KRA loses Sh2.5bn tax bid on Brazilian sugar

Lawyer Ken Ogeto defends the Kenya Revenue Authority's decision to impose duty on sugar imported by Darasa Investment Ltd, at the Mombasa High Court on February 14, 2018. The agency lost the case. PHOTO | PHILIP MUYANGA | NATION MEDIA GROUP

What you need to know:

  • Judge Ogola ruled that the company legitimately expected not to pay duty.
  • Judge Ogola said KRA discriminated Darasa Investment Ltd when it demanded that it pays tax for the 40,000 metric tonnes of sugar.

The Kenya Revenue Authority (KRA) has lost a bid to levy a Sh2.5 billion tax on imported Brazilian sugar.

Justice Eric Ogola said the sugar, imported by Darasa Investment Ltd, is entitled to be cleared duty-free by the taxman and termed the decision by KRA to levy duty as unlawful.

The judge said the court was satisfied that the sugar was loaded from Brazil between May 12 and August 31 destined for the Port of Mombasa as per the requirements of a Gazette notice.

DISCRIMINATION
Justice Ogola further ruled that he was satisfied that the vessel that carried the consignment from Brazil could not dock at the Port of Mombasa due to its size, hence the sugar had to sail to Dubai for trans-shipping.

He said KRA discriminated Darasa Investment Ltd when it demanded that it pays tax for the 40,000 metric tonnes of sugar, yet other importers of the commodity did not face the same.

“The respondents (KRA) did not give any reasons for their decision; it should have offered proof that the applicant (Darasa Investment Ltd) did not give a satisfactory response,” Justice Ogola ruled.

He asked on what grounds KRA cleared other sugar importers and denied Darasa Investment Ltd the opportunity to import the sugar duty-free.

APPEAL
The judge further ruled that the company legitimately expected not to pay Sh2.5 billion duty, hence expecting it to pay was unfair.

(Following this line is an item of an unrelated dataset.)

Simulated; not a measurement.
{"formula": "Cu2CoSnS4", "space_group": "I-42m", "property": "dielectric response", "method": {"name": "r²SCAN finite displacements for the vibrations and the Born charges, by forces and Berry phases, and PBEsol+U (U = 3.32 eV on Co) perturbation theory for the electronic permittivity, at 0 K, in its magnetic order and averaged over that order's domains", "program": "dft", "known_error": "In our tests on magnetic insulators, nearly all with a U, PBEsol's electronic permittivity on its own structures was typically 17% above the measured one (17 crystals, whose mean errors ran from 5 to 40%), and in CrN, where it stood in as it does here, both permittivities were about 35% above those of one measured film."}, "notes": ["The indices and the reflectance, at normal incidence, hold well below the gap and above the vibrations, and the polarisability is by Clausius and Mossotti's relation. A single permittivity is a mean over directions, and the single index and the reflectance follow from the mean electronic permittivity. The principal indices are listed lowest first, and the birefringence is their spread.", "Tensors have x along a and y in the plane of a and b, and a Born tensor is that of the atom at its site's listed position, with a row for each direction of the field.", "The listed frequencies are harmonic, at Γ and transverse, with each degenerate set given once. Stability away from Γ wasn't calculated.", "The static permittivity is for a cell that keeps its shape, so it leaves out any part from a piezoelectric strain.", "The values leave out spin–orbit coupling.", "The remaining notes are on the crystal's structure and ground state.", "r²SCAN can choose the wrong magnetic order, or give one to a crystal that really has none."], "caution": "Some of these results are doubtful; see the notes after them.", "values": {"static_permittivity": 14.6, "electronic_permittivity": 12.8, "ionic_permittivity": 1.83, "refractive_index": 3.58, "principal_refractive_indices": [3.541, 3.541, 3.659], "birefringence": 0.119, "reflectance_below_the_gap": 0.317, "electronic_polarisability_Å3_per_formula_unit": 29.5, "static_permittivity_tensor": [[14.7, 0, 0], [0, 14.7, 0], [0, 0, 14.6]], "electronic_permittivity_tensor": [[12.5, 0, 0], [0, 12.5, 0], [0, 0, 13.4]], "born_charges_e": [{"site": "Cu", "mean": 0.62, "tensor": [[0.68, 0.15, 0], [-0.15, 0.68, 0], [0, 0, 0.5]]}, {"site": "Co", "mean": 1.33, "tensor": [[1.49, 0, 0], [0, 1.49, 0], [0, 0, 1.01]]}, {"site": "Sn", "mean": 3.24, "tensor": [[3.45, 0, 0], [0, 3.45, 0], [0, 0, 2.82]]}, {"site": "S", "mean": -1.45, "tensor": [[-1.57, -0.68, -0.01], [-0.68, -1.57, -0.01], [0.19, 0.19, -1.2]]}], "infrared_active_frequencies_cm-1": [83, 109, 111, 158, 168, 253, 306, 312, 329, 343], "permittivity_that_each_adds": [0.08, 0.07, 0.1, 0.02, 0.06, 0.47, 0.23, 0.24, 0.51, 0.04], "other_optical_frequencies_cm-1": [89, 282, 288, 305, 316], "highest_polar_longitudinal_frequency_cm-1": 345}, "structure": {"cell": {"a": 5.382, "c": 10.712}, "sites": [["Cu", "4d", 0, 0.5, 0.25], ["Co", "2a", 0, 0, 0], ["Sn", "2b", 0, 0, 0.5], ["S", "8i", 0.2369, 0.2369, 0.1315]], "relaxed_in": "r²SCAN", "starting_structure": "a measured one from the Crystallography Open Database"}, "ground_state": {"method": "r²SCAN", "program": "dft", "energy_above_hull_meV_per_atom": 0, "magnetic_order": "antiferromagnetic"}, "notes_on_the_results": {"notes": ["Perturbation theory here doesn't take r²SCAN with spin, so the electronic permittivity is PBEsol+U's, on the same structure. HSE06 gave no electronic permittivity. The response to a field didn't converge with the k-points of our usual mesh, and no finer one was run. So PBEsol stood in for HSE06, with a U of 3.32 eV on Co. In our tests PBEsol+U's value was 8 to 34% above HSE06's in seven magnets, and 81% in one with a narrow gap, so it doesn't compare well with another crystal's in HSE06.", "Of the 1.83 that the ions add to the mean permittivity, 0.51 comes from the vibration at 329 cm⁻¹ (kinetic energy 83% S and 16% Sn), 0.47 from that at 253 cm⁻¹ (73% S and 22% Cu) and 0.24 from that at 312 cm⁻¹ (59% S and 32% Co). The lowest vibration that adds 0.1 or more is at 111 cm⁻¹ (48% Sn, 33% Co and 17% S), and adds 0.10. The polar vibrations' mean frequency, weighted by what each adds and taken over inverse squares, is 225 cm⁻¹. That leaves out those under 109 cm⁻¹, which together add only 0.08.", "The lowest optical vibration's kinetic energy is 48% Cu, 27% Sn and 16% S, and the highest one's 86% S and 10% Sn.", "With so narrow a gap the electronic permittivity can be far off.", "For comparison, the crystal was relaxed again and calculated wholly in PBEsol, with a U of 3.32 eV on Co. Its volume there is 1.9% smaller. That gives a mean electronic permittivity of 13.14 and a static one of 15.0, with the lowest vibration at 80 cm⁻¹. That relaxation, and any run in PBEsol with phonons or Berry phases, count in this record's times, but not in its values.", "The remaining notes are on the crystal's structure and ground state.", "Without a U, the gap in r²SCAN of a compound with moments on an open d shell can be several times too narrow."]}, "run_times": {"this_property": ["r²SCAN finite-difference Γ-point phonons with their ground state (16 atoms, 128 k-points, spin-polarised): 30 min on 16 vCPUs (AMD EPYC).", "r²SCAN single point with Berry-phase polarisation, 25 runs (16 atoms, 7×7×7 k-mesh, spin-polarised): 5.8 to 11 min each on 16 vCPUs, summing to 3.4 h.", "HSE06 single point (16 atoms, 30 k-points, spin-polarised): 63 s on 16 vCPUs (AMD EPYC).", "HSE06 DFPT permittivity and Born charges with their ground state (16 atoms, 30 k-points, spin-polarised): 38 min on 32 vCPUs (AMD EPYC).", "PBEsol+U single point, 6 runs (16 atoms, spin-polarised): from 10 s (25 k-points, light settings) to 37 s (30 k-points) on 4 vCPUs, summing to 1.7 min.", "PBEsol+U single point, 3 runs (16 atoms, spin-polarised): from 12 s (128 k-points) to 18 s (192 k-points) on 16 vCPUs (AMD EPYC), summing to 42 s.", "PBEsol+U search for the lowest filling of the orbitals, 3 runs (16 atoms, 15 k-points, spin-polarised, light settings): 16 to 23 s each on 4 vCPUs, summing to 58 s.", "PBEsol+U single point with band energies, 4 runs (16 atoms, spin-polarised): from 23 s (144 k-points, bands at 21 k-points) to 45 s (128 k-points, bands at 142 k-points) on 16 vCPUs, summing to 2.2 min.", "PBEsol+U DFPT permittivity and Born charges with their ground state (16 atoms, 128 k-points, spin-polarised): 13 min on 32 vCPUs (AMD EPYC).", "PBEsol+U relaxation (16 atoms, 64 k-points, spin-polarised, 5 steps): 17 s on 16 vCPUs (AMD EPYC).", "PBEsol+U DFPT Γ-point phonons, permittivity and Born charges with their ground state (16 atoms, 144 k-points, spin-polarised): 36 min on 32 vCPUs (AMD EPYC).", "Together these used 109 vCPU-hours."]}}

The court further ruled that it had jurisdiction to hear the case and that KRA should have raised the issue (of jurisdiction) at the onset of the proceedings, not during submissions.

Lawyer Ken Ogeto for KRA said his client will appeal against the decision.

Darasa Investment Ltd, through lawyers Fred Ngatia and Dennis Mosota, had termed the decision by KRA to levy duty on its consignment irrational and unreasonable.

“Whereas an individual may have liberty to do what he wants, a public authority should never have an axe to grind with a citizen,” Mr Ngatia said.

SUGAR PRODUCTION
Mr Ngatia told the court that it was beyond any argument that the 40,000 metric tonnes of sugar was loaded at the Port of Brazil within the stipulated period and purchased by Darasa Investment Ltd.

Darasa Investment Ltd said Treasury Cabinet Secretary had exempted it from provisions of Gazette Notice No 4536 dated May 12 as amended by Gazette Notice No 9802 dated October 4.

Through Mr Ogeto, KRA told the court in submissions that after a scrutiny of the importer’s documents, it noted inconsistencies that suggested the sugar was not loaded onto a vessel in Brazil headed to Kenya.

Mr Ogeto further argued that there was inconsistency relating to the date the sugar was produced.

“It is illogical for the applicant to contend the sugar was shipped from Brazil in July yet in their documents it was produced in September; this was a valid legitimate request for clarification,” Mr Ogeto argued.